Smith’s preoccupations include recollections of the places of childhood and youth, minute in detail and without sentimentality; recollections of friends from former times, as some of the poems’ titles attest, invariably recalled with affection and generosity; and subsequent meetings. There are contrasting evocations of Hobart and Sydney. The intersections of history with the individual are treated, as in ‘History’, about the end of the Cold War, and glancingly in ‘Letter from Sydney’, where the tide toys with storm-blown leaves in a bay ‘as bombs are being dropped on Kosovo’. Smith can be quietly funny too: one of the new poems, ‘Traveller’s Tale’, is an amusing account of the poet’s being kept awake in a hotel by the lovers in the next room. Or so he thinks. I won’t give away the ending.
But it is the close attention to, and evocation of, the natural world that strike me most about Smith’s poetry. The poems are often like pools of quiet observation (in both senses) which, though small in scale, have larger implications, and, though simple in expression, contain complexities. ‘Driven here by dry and traceless need, / need to be silent, simply to be alone, / I half-observe …’ he begins ‘Beyond this Point’, though Smith does himself a disservice in saying he only half-observes. ‘Looking is such a marvellous thing,’ Rilke said, ‘of which we know little; as we look, we are directed wholly outside ourselves.’ Or as Matisse put it, ‘To see is itself a creative operation, requiring effort.’ The descriptive is never merely descriptive; it can lead to discoveries:
A worn rock drags the light down through the sand,
casting a shadow finer than a wrist.
(‘Beyond this Point’)
a moth freighted with fragilities
(‘Night Life’)
The coral trees begin to lose their leaves
letting through the huge waste of the sky
(‘Late May: Sydney’)
Smith seems to look on the world with half-disbelieving wonder. But I am not sure that I would characterise Smith’s poetry as having a ‘sense of transcendence’, as one of the cover notes does. It seems to me more like a heightened awareness of what is within the world than of something beyond it. ‘The inhuman has such perfect clarity’, if we can see it. Given this visual quality, it is not surprising that a number of poems are either dedicated to painters or are about paintings and exhibitions.
I will offer a few words about versification. Smith overwhelmingly favours iambic pentameter, and I like to note his ways of varying it. Often he will intermingle shorter lines, as in ‘My Morning Dip’, where the fourth, and rhyming, line of the second stanza is the drastically curtailed ‘the menopause’, with two stresses only, which literally brings one up short.
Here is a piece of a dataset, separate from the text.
Computed values

r2SCAN meta-GGA run on V5Si3B in P63/mcm finished: 3d orbital population per V atom (occupied states) = 4.1, occupied V 3d band centre relative to E_F = -2.37 eV, 3p orbital population per Si atom (occupied states) = 3.0, occupied Si 3p band centre relative to E_F = -4.00 eV, 2p orbital population per B atom (occupied states) = 2.5, occupied B 2p band centre relative to E_F = -3.99 eV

Sometimes subtle disruptions are worked within a line, as in ‘The Room’: ‘They understood her needs, and she, theirs.’ That missing unstressed syllable before ‘theirs’ functions like a musical rest; the reader must pause on ‘she’ or draw it out, which gives an ironic inflection to the line.
Let me conclude my survey of this wonderful book by quoting the end of Anthony Hecht’s ‘The Venetian Vespers’, where the speaker says, ‘I look and look, / As though I could be saved simply by looking …’ Smith’s poetry, you feel, embodies a similar conviction, though the poet himself may not quite believe it.
Can we learn wisdom watching insects now,
or just the art of quiet observation?
(‘Summer of the Lady Birds’)
Perhaps wisdom and the art of quiet observation are not mutually exclusive.